Interest rates increased for a sixth consecutive week but are still at generational lows around 4.00 percent for a 30-year fixed-rate mortgage (assuming you have excellent credit and 20 percent down payment). These low fixed rates allow homebuyers to lock in their housing expense for 30 years, so why would anyone consider an adjustable rate mortgage?
The highlight of interest rate news recently is Ben Bernanke making clear and public statements that the U.S. economy is improving at a pace that will require the Federal Reserve to being decreasing its purchase of mortgage securities (known as Quantitative Easing). This statement made interest rates pop up, but we have to keep things in perspective. Banks have enjoyed access to free money in the U.S. for several years and the game is coming to an end. With the crystal ball hinting that rates are on the rise, is there still room at the table for adjustable interest rate mortgage products at this time?
In general, I agree that a 30-year fixed-rate mortgage program is the better product today given the fact that interest rates will be rising over the next few years (barring any unforeseen economic events which delay this). However, not everyone fits neatly into this box.
An important question for a property buyer is how long do they plan on being in the home. If they think it is long-term, locking in their housing payment for 30 years makes sense. However, if someone thinks they might relocate within a few years, then from a cash flow perspective, an adjustable rate product would likely save them interest costs. Adjustable rate mortgages typically adjust annually and have an upper bound on how much they can increase (usually 1 percent). Rarely, if ever, would you start at a rate of 3.125 percent and in 12 months jump to 5 percent. Worse case is you would adjust up to 4.125 percent, so it’s a controlled increase that allows you to plan ahead if need be and budget accordingly.

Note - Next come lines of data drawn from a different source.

Relaxed structures from a DFT study of the aqueous equilibrium [Zn(C4H5O6)(H2O)4]⁺ + H2O ⇌ [Zn(C4H4O6)(H2O)5] + H⁺; ligand, in any protonation state: L-tartrate

They can include metastable forms and fragments. Learned potentials proposed many of the starting structures.

A dissolved species (4 C, 15 H, 11 O and 1 Zn atoms, charge +1, singlet), relaxed in B3LYP-D4 in a continuum of water:
31
pbc="F F F"
Zn -0.993 -1.132 -0.901
O 3.232 1.417 1.036
C 2.188 0.672 1.358
O 2.089 -0.506 1.048
C 1.118 1.445 2.129
O 0.269 0.569 2.823
C 0.294 2.392 1.2
O 1.061 3.476 0.743
C -0.338 1.619 0.035
O -0.914 0.528 0.351
O -0.23 2.086 -1.116
H 1.632 2.083 2.862
H -0.535 2.751 1.837
O 1.043 -0.988 -1.614
O -0.186 -2.17 0.788
O -1.199 -2.893 -2.072
O -1.462 0.138 -2.555
O -3.032 -1.438 -0.358
H 3.873 0.896 0.513
H -0.349 0.193 2.163
H 0.967 3.496 -0.228
H 1.194 -0.256 -2.233
H 1.65 -0.825 -0.867
H 0.603 -1.66 1.077
H 0.137 -3.063 0.589
H -0.349 -3.27 -2.353
H -1.681 -3.625 -1.654
H -2.414 0.287 -2.669
H -1.09 0.996 -2.223
H -3.266 -2.343 -0.093
H -3.312 -0.874 0.382

A dissolved species (4 C, 13 H, 10 O and 1 Zn atoms, charge +1, singlet), relaxed in B3LYP-D4 in a continuum of water:
28
pbc="F F F"
Zn -1.053 0.66 1.004
O -1.807 0.562 -0.893
C -1.244 -0.178 -1.765
O -1.59 -0.282 -2.952
C -0.022 -1.01 -1.305
O 0.149 -0.939 0.114
C 1.248 -0.505 -2.006
O 1.347 0.893 -1.837
C 2.483 -1.218 -1.451
O 2.434 -2.529 -1.663
O 3.4 -0.651 -0.897
H -0.194 -2.051 -1.605
H 1.168 -0.767 -3.074
O 0.436 2.066 0.431
O -2.57 -0.685 1.721
O -2.252 2.244 1.71
O -0.065 0.271 2.844
H -0.047 -1.801 0.513
H 2.093 1.244 -2.347
H 3.234 -2.958 -1.301
H 0.889 1.711 -0.374
H 1.132 2.188 1.095
H -3.034 -1.146 1.004
H -2.238 -1.387 2.305
H -2.782 2.046 2.499
H -1.774 3.065 1.915
H -0.245 0.924 3.541
H 0.903 0.231 2.774

A dissolved species (4 C, 11 H, 9 O and 1 Zn atoms, charge +1, singlet), relaxed in B3LYP-D4 in a continuum of water:
25
pbc="F F F"
Zn 0.799 -1.317 -0.069
O -0.321 3.35 0.502
C -0.042 2.136 0.941
O 0.983 1.91 1.561
C -1.114 1.075 0.661
O -0.707 -0.218 1.051
C -1.567 1.034 -0.813
O -2.186 2.277 -1.096
C -0.458 0.752 -1.85
O 0.355 -0.211 -1.635
O -0.448 1.462 -2.864
H -1.998 1.377 1.247
H -2.293 0.206 -0.894
O -0.222 -3.005 0.456
O 2.211 -0.514 1.175
O 2.242 -2.417 -1.117
H 0.299 -3.818 0.567
H 2.773 -3.036 -0.589
H 1.851 0.343 1.51
H -0.802 -2.944 1.234
H -1.927 2.499 -2.015
H -0.647 -0.283 2.019
H 1.909 -2.935 -1.868
H 2.438 -1.045 1.956
H -1.132 3.324 -0.07

A dissolved species (4 C, 15 H, 11 O and 1 Zn atoms, charge +1, singlet), relaxed in B3LYP-D4 in a continuum of water:
31
pbc="F F F"
Zn 0.343 -1.625 -0.672
O -2.552 2.391 1.05
C -1.414 2.522 0.386
O -1.282 2.226 -0.791
C -0.266 3.039 1.254
O 0.648 3.785 0.493
C 0.44 1.844 1.977
O -0.413 1.218 2.899
C 0.962 0.861 0.921
O 0.415 -0.28 0.909
O 1.832 1.278 0.118
H -0.684 3.691 2.034
H 1.302 2.284 2.503
O 1.994 -0.704 -1.626
O 1.703 -2.968 0.3
O -1.226 -2.605 0.403
O -1.025 -0.408 -1.781
O 0.073 -3.068 -2.23
H 0.819 -3.68 -2.342
H -1.92 -0.779 -1.837
H 2.506 -3.173 -0.206
H 1.804 -0.427 -2.536
H -1.726 -2.011 0.986
H -0.63 0.34 2.532
H 1.32 -3.829 0.536
H -1.891 -3.041 -0.154
H 2.081 0.134 -1.091
H -1.142 0.501 -1.432
H 1.246 3.159 0.036
H -3.24 2.007 0.472
H -0.077 -2.682 -3.109

A dissolved species (4 C, 15 H, 11 O and 1 Zn atoms, charge +1, singlet), relaxed in B3LYP-D4 in a continuum of water:
31
pbc="F F F"
Zn 0.342 -1.629 -0.679
O -2.555 2.407 1.049
C -1.416 2.527 0.383
O -1.287 2.226 -0.792
C -0.264 3.039 1.249
O 0.651 3.782 0.486
C 0.44 1.841 1.969
O -0.417 1.216 2.89
C 0.96 0.859 0.912
O 0.415 -0.283 0.902
O 1.829 1.275 0.108
H -0.677 3.692 2.03
H 1.303 2.278 2.497
O 1.985 -0.703 -1.641
O 1.703 -2.967 0.299
O -1.221 -2.628 0.39
O -1.033 -0.412 -1.78
O 0.067 -3.067 -2.24
H 0.772 -3.733 -2.302
H -1.928 -0.783 -1.835
H 2.507 -3.174 -0.205
H 1.785 -0.422 -2.548
H -1.588 -2.094 1.113
H -0.631 0.337 2.522
H 1.32 -3.827 0.539
H -1.984 -2.886 -0.152
H 2.074 0.133 -1.103
H -1.148 0.497 -1.431
H 1.245 3.154 0.027
H -3.246 2.028 0.471
H -0.005 -2.686 -3.131

A dissolved species with 12 outer waters (4 C, 37 H, 22 O and 1 Zn atoms, charge +1, singlet), relaxed in B3LYP-D4 in a continuum of water:
64
pbc="F F F"
Zn -1.107 0.657 0.544
O -1.663 0.934 -1.45
C -1.056 0.278 -2.36
O -1.293 0.348 -3.578
C 0.076 -0.658 -1.897
O 0.048 -0.798 -0.49
C 1.43 -0.071 -2.362
O 1.472 1.302 -2.067
C 2.548 -0.841 -1.658
O 2.654 -2.078 -2.063
O 3.249 -0.346 -0.779
H -0.068 -1.635 -2.379
H 1.527 -0.246 -3.446
O 0.568 2.035 0.342
O -2.835 -0.503 1.045
O -2.179 2.364 1.208
O -0.257 -0.082 2.333
H 0.114 -1.764 -0.203
H 2.233 1.743 -2.535
H 3.324 -2.613 -1.492
H 1.003 1.826 -0.526
H 1.236 1.833 1.016
H -3.539 -0.638 0.353
H -2.583 -1.383 1.405
H -2.77 2.146 1.968
H -1.593 3.073 1.512
H -0.501 0.431 3.149
H 0.73 -0.112 2.268
O 4.169 -3.506 -0.564
H 5.069 -3.161 -0.461
H 3.729 -3.371 0.315
O 2.676 -3.052 1.655
H 2.641 -2.092 1.886
H 2.814 -3.526 2.489
O -4.196 1.827 -1.76
H -3.237 1.602 -1.646
H -4.364 2.558 -1.146
O -4.757 -0.687 -0.812
H -4.715 0.236 -1.165
H -5.643 -0.776 -0.429
O 5.142 1.71 -1.17
H 5.148 2.33 -0.425
H 4.49 1.022 -0.922
O 2.431 -0.317 1.922
H 2.699 -0.148 0.995
H 3.062 0.17 2.473
O 0.236 -3.257 0.336
H -0.422 -3.204 1.066
H 1.106 -3.277 0.798
O -1.228 1.183 4.492
H -2.15 1.215 4.147
H -0.962 2.111 4.585
O 3.553 2.465 -3.27
H 4.217 2.33 -2.55
H 3.449 3.426 -3.35
O -3.627 1.102 3.13
H -3.541 0.382 2.462
H -4.566 1.169 3.357
O -1.511 -2.533 2.331
H -1.746 -2.943 3.177
H -0.975 -1.734 2.546
O -3.337 1.999 -4.489
H -2.586 1.429 -4.202
H -3.836 2.118 -3.658

A dissolved species with 12 outer waters (4 C, 39 H, 23 O and 1 Zn atoms, charge +1, singlet), relaxed in B3LYP-D4 in a continuum of water:
67
pbc="F F F"
Zn 0.681 -0.665 -0.867
O -2.169 3.403 1.364
C -1.015 3.515 0.745
O -0.869 3.369 -0.461
C 0.158 3.795 1.689
O 1.156 4.558 1.061
C 0.73 2.447 2.219
O -0.272 1.779 2.949
C 1.282 1.602 1.053
O 0.802 0.446 0.891
O 2.163 2.136 0.328
H -0.22 4.355 2.555
H 1.584 2.711 2.866
O 2.556 0.225 -1.508
O 1.649 -2.259 0.118
O -1.203 -1.388 -0.229
O -0.311 1.034 -1.885
O 0.463 -1.605 -2.766
H 0.898 -2.494 -2.903
H -1.265 0.918 -2.122
H 2.318 -2.81 -0.358
H 2.415 0.548 -2.425
H -1.658 -0.77 0.403
H 0.103 0.941 3.332
H 1.027 -2.873 0.561
H -1.794 -1.539 -1.01
H 2.57 1.028 -0.919
H -0.306 1.867 -1.372
H 1.719 3.938 0.548
H -2.856 2.949 0.783
H 0.825 -1.009 -3.452
O 3.579 -3.584 -1.266
H 4.118 -4.258 -0.827
H 4.168 -2.795 -1.409
O -2.3 0.127 1.727
H -1.621 0.764 2.037
H -2.27 -0.61 2.378
O -1.794 3.116 4.855
H -2.562 3.449 4.368
H -1.248 2.668 4.171
O 1.431 0.763 -3.977
H 0.7 1.122 -3.425
H 1.514 1.344 -4.747
O -3.783 1.723 0.11
H -3.439 1.025 0.721
H -4.735 1.788 0.283
O 1.656 -3.955 -3.162
H 2.389 -3.942 -2.5
H 1.095 -4.705 -2.91
O -0.578 -3.501 1.323
H -0.903 -4.367 1.033
H -0.949 -2.843 0.683
O -2.374 -1.776 -2.64
H -1.434 -1.74 -2.918
H -2.69 -0.848 -2.71
O 4.886 -1.253 -1.535
H 5.327 -1.08 -2.381
H 4.088 -0.67 -1.535
O -2.992 0.913 -2.405
H -3.358 1.223 -1.54
H -3.304 1.544 -3.071
O 0.695 -0.653 3.606
H 0.943 -0.694 2.665
H -0.141 -1.173 3.651
O -1.706 -2.039 3.367
H -2.19 -2.512 4.06
H -1.384 -2.725 2.734
Relaxed structures: MgTiCu4In2

In MgTiCu4In2, one Cu atom in 16 was replaced by Pd or Pt. All runs used one cell of 32 atoms, in which the atoms and the lattice relaxed.

MgTiCu4In2 (P4/mmm), relaxed in HSE06:
{"group": "P4/mmm", "cell": {"a": 4.461, "c": 6.249}, "sites": [["Cu", "4i", 0, 0.5, 0.2615], ["In", "1b", 0, 0, 0.5], ["In", "1c", 0.5, 0.5, 0], ["Mg", "1a", 0, 0, 0], ["Ti", "1d", 0.5, 0.5, 0.5]]}

Pd substituting for Cu in MgTiCu4In2 (P4/mmm), 1 in 16, relaxed in r2SCAN:
32
Lattice="-4.4505 4.4452 6.2103 4.4505 4.4452 6.2103 4.4505 4.4452 -6.2103" pbc="T T T"
Cu 4.451 6.668 -1.655
Cu 2.226 4.449 -1.633
Mg 0 0.011 0.007
Mg 0 4.435 0.007
Mg 4.451 4.453 0.002
In 2.227 6.668 -0.002
In 6.674 6.668 -0.002
Mg 4.451 8.883 0.002
Pd 0 2.223 1.632
Cu 2.226 4.439 1.63
Cu 0 6.668 1.614
Cu 4.451 6.668 1.625
Cu 2.226 8.896 1.63
Cu 6.675 8.896 1.63
In 0 4.484 3.122
In 4.451 4.453 3.11
Ti 2.232 6.668 3.098
Ti 6.669 6.668 3.098
In 0 8.852 3.122
In 4.451 8.883 3.11
Ti 2.249 11.113 3.109
Ti 6.652 11.113 3.109
Cu -2.225 4.441 4.578
Cu 2.225 4.441 4.578
Cu 0 6.668 4.597
Cu 4.451 6.668 4.597
Cu 2.225 8.894 4.578
Cu 4.451 11.113 4.595
In -2.196 6.668 6.188
In 2.196 6.668 6.188
Cu 0 6.668 7.839
Cu 2.224 8.885 7.84

Pd substituting for Cu in MgTiCu4In2 (P4/mmm), 1 in 16, relaxed in PBEsol:
32
Lattice="-4.4279 4.4227 6.1772 4.4279 4.4227 6.1772 4.4279 4.4227 -6.1772" pbc="T T T"
Cu 4.428 6.634 -1.654
Cu 2.215 4.427 -1.623
Mg 0 0.012 0.006
Mg 0 4.41 0.006
Mg 4.428 4.433 0.002
In 2.22 6.634 -0.001
In 6.636 6.634 -0.001
Mg 4.428 8.835 0.002
Pd 0 2.211 1.63
Cu 2.214 4.415 1.62
Cu 0 6.634 1.596
Cu 4.428 6.634 1.621
Cu 2.214 8.853 1.62
Cu 6.642 8.853 1.62
In 4.428 4.426 3.093
In 0 4.467 3.105
Ti 2.219 6.634 3.081
Ti 6.637 6.634 3.081
In 0 8.801 3.105
In 4.428 8.842 3.093
Ti 2.242 11.057 3.093
Ti 6.614 11.057 3.093
Cu -2.213 4.419 4.554
Cu 2.213 4.419 4.554
Cu 0 6.634 4.582
Cu 4.428 6.634 4.569
Cu 2.213 8.849 4.554
Cu 4.428 11.057 4.58
In -2.188 6.634 6.155
In 2.188 6.634 6.155
Cu 0 6.634 7.788
Cu 2.214 8.837 7.797

Pd substituting for Cu in MgTiCu4In2 (P4/mmm), 1 in 16, relaxed in HSE06:
32
Lattice="-4.4853 4.4813 6.2196 4.4853 4.4813 6.2196 4.4853 4.4813 -6.2196" pbc="T T T"
Cu 4.485 6.722 -1.666
Cu 2.244 4.481 -1.638
Mg 0 0.027 0.016
Mg 0 4.454 0.016
Mg 4.485 4.488 0.001
In 2.245 6.722 -0.013
In 6.726 6.722 -0.013
Mg 4.485 8.956 0.001
Cu 2.247 4.483 1.632
Cu 0 6.722 1.6
Cu 4.485 6.722 1.621
Cu 2.247 8.961 1.632
Cu 6.724 8.961 1.632
Pd 0 2.241 1.669
In 0 4.531 3.122
In 4.485 4.494 3.116
Ti 2.246 6.722 3.104
Ti 6.725 6.722 3.104
In 0 8.912 3.122
In 4.485 8.95 3.116
Cu -2.242 4.481 4.582
Cu 2.242 4.481 4.582
Cu 0 6.722 4.617
Cu 4.485 6.722 4.605
Cu 2.242 8.962 4.582
Cu 4.485 11.203 4.594
In -2.223 6.722 6.208
In 2.223 6.722 6.208
Cu 0 6.722 7.856
Cu 2.239 8.964 7.852
Ti -2.226 6.722 9.326
Ti 2.226 6.722 9.326

Pt substituting for Cu in MgTiCu4In2 (P4/mmm), 1 in 16, relaxed in r2SCAN:
32
Lattice="-4.4477 4.45 6.2213 4.4477 4.45 6.2213 4.4477 4.45 -6.2213" pbc="T T T"
Cu 4.448 6.675 -1.664
Cu 2.224 4.456 -1.637
Mg 0 0.035 0.013
Mg 0 4.415 0.013
Mg 4.448 4.469 0.006
In 2.23 6.675 -0.011
In 6.666 6.675 -0.011
Mg 4.448 8.881 0.006
Cu 2.23 4.458 1.63
Cu 0 6.675 1.573
Cu 4.448 6.675 1.639
Cu 2.23 8.892 1.63
Cu 6.666 8.892 1.63
Pt 0 2.225 1.701
In 0 4.536 3.139
Ti 2.226 6.675 3.101
Ti 6.669 6.675 3.101
In 0 8.814 3.139
In 4.448 8.905 3.116
Cu -2.224 4.444 4.584
Cu 2.224 4.444 4.584
Cu 4.448 6.675 4.573
Cu 2.224 8.906 4.584
Cu 4.448 11.125 4.615
Cu 0 6.675 4.656
In -2.208 6.675 6.196
In 2.208 6.675 6.196
Cu 0 6.675 7.832
Cu 2.218 8.908 7.851
Ti -2.207 6.675 9.32
Ti 2.207 6.675 9.32
In 0 8.895 9.337

Pt substituting for Cu in MgTiCu4In2 (P4/mmm), 1 in 16, relaxed in PBEsol:
32
Lattice="-4.4257 4.4272 6.1852 4.4257 4.4272 6.1852 4.4257 4.4272 -6.1852" pbc="T T T"
Cu 4.426 6.641 -1.662
Cu 2.212 4.434 -1.627
Mg 0 0.032 0.009
Mg 0 4.395 0.009
Mg 4.426 4.449 0.007
In 2.223 6.641 -0.009
In 6.629 6.641 -0.009
Mg 4.426 8.833 0.007
Cu 2.215 4.43 1.62
Cu 0 6.641 1.558
Cu 4.426 6.641 1.633
Cu 2.215 8.852 1.62
Cu 6.637 8.852 1.62
Pt 0 2.214 1.69
In 0 4.516 3.122
Ti 2.215 6.641 3.083
Ti 6.636 6.641 3.083
In 0 8.765 3.122
In 4.426 8.862 3.097
Cu 4.426 6.641 4.547
Cu -2.213 4.421 4.559
Cu 2.213 4.421 4.559
Cu 0 6.641 4.636
Cu 2.213 8.861 4.559
Cu 4.426 11.068 4.596
In -2.198 6.641 6.158
In 2.198 6.641 6.158
Cu 0 6.641 7.781
Cu 2.211 8.857 7.805
Ti -2.192 6.641 9.268
Ti 2.192 6.641 9.268
In 0 8.847 9.282

Pt substituting for Cu in MgTiCu4In2 (P4/mmm), 1 in 16, relaxed in HSE06:
32
Lattice="-4.4808 4.4885 6.2247 4.4808 4.4885 6.2247 4.4808 4.4885 -6.2247" pbc="T T T"
Cu 4.481 6.733 -1.666
Cu 2.243 4.488 -1.639
Mg 0 0.046 0.021
Mg 0 4.443 0.021
Mg 4.481 4.503 0.005
In 2.242 6.733 -0.025
In 6.72 6.733 -0.025
Mg 4.481 8.963 0.005
Cu 2.25 4.504 1.63
Cu 0 6.733 1.566
Cu 4.481 6.733 1.623
Cu 2.25 8.961 1.63
Cu 6.712 8.961 1.63
Pt 0 2.244 1.728
In 4.481 4.499 3.121
In 0 4.58 3.133
Ti 2.242 6.733 3.106
Ti 6.72 6.733 3.106
In 0 8.885 3.133
In 4.481 8.966 3.121
Cu -2.238 4.489 4.585
Cu 2.238 4.489 4.585
Cu 4.481 6.733 4.595
Cu 2.238 8.977 4.585
Cu 4.481 11.221 4.593
Cu 0 6.733 4.66
In -2.231 6.733 6.214
In 2.231 6.733 6.214
Cu 0 6.733 7.859
Cu 2.231 8.993 7.854
Ti -2.239 6.733 9.314
Ti 2.239 6.733 9.314

Relaxed structures: ZnSiP2

In ZnSiP2, one Zn atom in 8 was replaced by Ca, Sc or Hf. All runs used one cell of 32 atoms, in which the atoms and the lattice relaxed.

Ca substituting for Zn in ZnSiP2 (I-42d), 1 in 8, relaxed in r2SCAN (VASP):
{"group": "I-4", "cell": {"a": 7.72, "c": 20.945}, "sites": [["Ca", "2b", 0, 0, 0.5], ["P", "8g", 0.0079, 0.7647, 0.8095], ["P", "8g", 0.0094, 0.2593, 0.0615], ["P", "8g", 0.0107, 0.7569, 0.3136], ["P", "8g", 0.0115, 0.2817, 0.5715], ["Si", "4e", 0, 0, 0.2534], ["Si", "4f", 0, 0.5, 0.5022], ["Si", "8g", 0.2443, 0.7557, 0.8731], ["Zn", "2a", 0, 0, 0], ["Zn", "2c", 0, 0.5, 0.25], ["Zn", "2d", 0, 0.5, 0.75], ["Zn", "8g", 0.2436, 0.7521, 0.1267]]}

Ca substituting for Zn in ZnSiP2 (I-42d), 1 in 8, relaxed in PBEsol (VASP):
{"group": "I-4", "cell": {"a": 7.689, "c": 20.93}, "sites": [["Ca", "2b", 0, 0, 0.5], ["P", "8g", 0.0061, 0.7634, 0.8094], ["P", "8g", 0.0081, 0.258, 0.0614], ["P", "8g", 0.0097, 0.7554, 0.3136], ["P", "8g", 0.0102, 0.2807, 0.5718], ["Si", "4e", 0, 0, 0.2535], ["Si", "4f", 0, 0.5, 0.5021], ["Si", "8g", 0.2438, 0.2439, 0.127], ["Zn", "2a", 0, 0, 0], ["Zn", "2c", 0, 0.5, 0.25], ["Zn", "2d", 0, 0.5, 0.75], ["Zn", "8g", 0.2432, 0.7515, 0.1268]]}

Ca substituting for Zn in ZnSiP2 (I-42d), 1 in 8, relaxed in BEEF-vdW (VASP):
{"group": "I-4", "cell": {"a": 7.807, "c": 21.064}, "sites": [["Ca", "2b", 0, 0, 0.5], ["P", "8g", 0.0091, 0.7655, 0.8097], ["P", "8g", 0.0106, 0.2607, 0.0615], ["P", "8g", 0.0122, 0.7586, 0.3136], ["P", "8g", 0.0131, 0.2811, 0.5707], ["Si", "4e", 0, 0, 0.2531], ["Si", "4f", 0, 0.5, 0.5021], ["Si", "8g", 0.2444, 0.7553, 0.8732], ["Zn", "2a", 0, 0, 0], ["Zn", "2c", 0, 0.5, 0.25], ["Zn", "2d", 0, 0.5, 0.75], ["Zn", "8g", 0.2444, 0.7517, 0.1266]]}

Sc substituting for Zn in ZnSiP2 (I-42d), 1 in 8, spin-polarized, relaxed in r2SCAN (VASP):
{"group": "I-4", "cell": {"a": 7.679, "c": 20.859}, "sites": [["P", "8g", 0.0076, 0.7613, 0.8111], ["P", "8g", 0.0093, 0.2584, 0.0622], ["P", "8g", 0.0094, 0.7579, 0.3128], ["P", "8g", 0.0108, 0.2714, 0.5672], ["Sc", "2b", 0, 0, 0.5], ["Si", "4e", 0, 0, 0.2515], ["Si", "4f", 0, 0.5, 0.0001], ["Si", "8g", 0.2459, 0.2476, 0.1265], ["Zn", "2a", 0, 0, 0], ["Zn", "2c", 0, 0.5, 0.25], ["Zn", "2d", 0, 0.5, 0.75], ["Zn", "8g", 0.2454, 0.7501, 0.1261]]}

Additionally, not all adjustable rate mortgage products are tied to the U.S. interest rate indices. Some, like mine, are tied to overseas indices like the LIBOR (London Interbank Overnight Rate). As you might guess from the name, this index is more sensitive to U.K. and European economic conditions. As bad as we think things have been in the U.S. since the Great Recession, it has been worse in most parts of Europe (recall the economic related riots in Greece, France, elsewhere and threats of debt default by countries like Spain, Italy, Ireland, etc.). At this time, the LIBOR continues to trend DOWN, not up. Maybe this will reverse soon, maybe not, but fingers crossed, my interest rate may actually go down when it resets in a few months, buying me another year of very cheap money.
The lesson here is to know what index an adjustable rate mortgage is tied to when you are shopping around for the best deal and then do a quick Google search to look at the trend of that index. That 60 seconds of time educating yourself could save you thousands of dollars in interest expense over the term of your mortgage.